▶ Exercise brief: Print the whole listing, keeping every line exactly as given.

▶ Input for this task:

#####

Simulation summary

MACE-MPA-0 (machine-learned potential) gives ordered Na0.5K0.5NbO3 (space group R3, rhombohedral) an E_f of -2.6 eV/atom.
DFT-LDA predicts that Mn2FePt3 (space group Cmmm, orthorhombic) (on the lattice of Mn2FeNi3) has a mean NN distance of 2.364 Å and a mean distance between the platinum site and the 12 closest atoms of 2.428 Å.
RPBE gives Nb3Fe3Ga2C2 (space group P-4m2) (on the lattice of Cr3Fe3Ga2C2) a near-Fermi-level density of states (DOS, window half-width ≈ 0.2 eV) of 0.719 states/eV per atom, a spin polarization around the Fermi energy of -0.12 % and a largest on-site spin moment of 1.286 Bohr magnetons.
DFT (r2SCAN) gives Pb2ScNbO6 (space group P4/mmm, tetragonal) (on the lattice of Ba2ScNbO6) (remark: doubtful) a m_e* of 0.48 m_0.
DFT (PBEsol) predicts that VWO5 (space group I4mm, tetragonal) (remark: doubtful: it includes the strain energy of another functional's geometry) has an E_f of -2.2 eV/atom.
optB88-vdW gives PdPbBi (space group I4mm) (+0.5% biaxial strain in the (001) plane) a calculated VBM–CBM gap of 0.0 eV.
SevenNet-0 (machine-learned potential) gives Li2BiNbO6 (space group P4/m, tetragonal) (at 16 GPa) an atomic volume of 11 Å^3/atom.
DFT (PBE) gives Li5PS4Cl2 (space group Amm2, orthorhombic) (+1% biaxial strain in the (001) plane, other dimensions held) a calculated VBM–CBM gap of 2.8 eV.
DFT (PBEsol) gives ThSb2 (space group P4/nmm, tetragonal) a near-Fermi-level density of states (DOS, window half-width ≈ 0.2 eV) of 0.407 states/eV per atom.
DFT-LDA predicts that a sheet of MoTe2 (+2% biaxial strain in its plane) has an electron affinity of 4.2 eV.
DFT (PBEsol) gives ordered Sn0.5GeSi1.5N4 (space group C2, monoclinic) a G_VRH of 101.5 GPa, a Hill-averaged Young's modulus of 262.4 GPa, a ν_H of 0.293, an empirically predicted hardness H_V of 15.32 GPa and a polycrystalline longitudinal sound velocity of 8.358 km s⁻¹.
PET-MAD-S 1.6 (machine-learned potential) predicts that Sc2Zn2CP2 (space group P-6m2, hexagonal) (-1.2% biaxial strain in the (0001) plane) has an atomic volume of 17 Å^3/atom.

#####

▶ Solution to the exercise:
Simulation summary

MACE-MPA-0 (machine-learned potential) gives ordered Na0.5K0.5NbO3 (space group R3, rhombohedral) an E_f of -2.6 eV/atom.
DFT-LDA predicts that Mn2FePt3 (space group Cmmm, orthorhombic) (on the lattice of Mn2FeNi3) has a mean NN distance of 2.364 Å and a mean distance between the platinum site and the 12 closest atoms of 2.428 Å.
RPBE gives Nb3Fe3Ga2C2 (space group P-4m2) (on the lattice of Cr3Fe3Ga2C2) a near-Fermi-level density of states (DOS, window half-width ≈ 0.2 eV) of 0.719 states/eV per atom, a spin polarization around the Fermi energy of -0.12 % and a largest on-site spin moment of 1.286 Bohr magnetons.
DFT (r2SCAN) gives Pb2ScNbO6 (space group P4/mmm, tetragonal) (on the lattice of Ba2ScNbO6) (remark: doubtful) a m_e* of 0.48 m_0.
DFT (PBEsol) predicts that VWO5 (space group I4mm, tetragonal) (remark: doubtful: it includes the strain energy of another functional's geometry) has an E_f of -2.2 eV/atom.
optB88-vdW gives PdPbBi (space group I4mm) (+0.5% biaxial strain in the (001) plane) a calculated VBM–CBM gap of 0.0 eV.
SevenNet-0 (machine-learned potential) gives Li2BiNbO6 (space group P4/m, tetragonal) (at 16 GPa) an atomic volume of 11 Å^3/atom.
DFT (PBE) gives Li5PS4Cl2 (space group Amm2, orthorhombic) (+1% biaxial strain in the (001) plane, other dimensions held) a calculated VBM–CBM gap of 2.8 eV.
DFT (PBEsol) gives ThSb2 (space group P4/nmm, tetragonal) a near-Fermi-level density of states (DOS, window half-width ≈ 0.2 eV) of 0.407 states/eV per atom.
DFT-LDA predicts that a sheet of MoTe2 (+2% biaxial strain in its plane) has an electron affinity of 4.2 eV.
DFT (PBEsol) gives ordered Sn0.5GeSi1.5N4 (space group C2, monoclinic) a G_VRH of 101.5 GPa, a Hill-averaged Young's modulus of 262.4 GPa, a ν_H of 0.293, an empirically predicted hardness H_V of 15.32 GPa and a polycrystalline longitudinal sound velocity of 8.358 km s⁻¹.
PET-MAD-S 1.6 (machine-learned potential) predicts that Sc2Zn2CP2 (space group P-6m2, hexagonal) (-1.2% biaxial strain in the (0001) plane) has an atomic volume of 17 Å^3/atom.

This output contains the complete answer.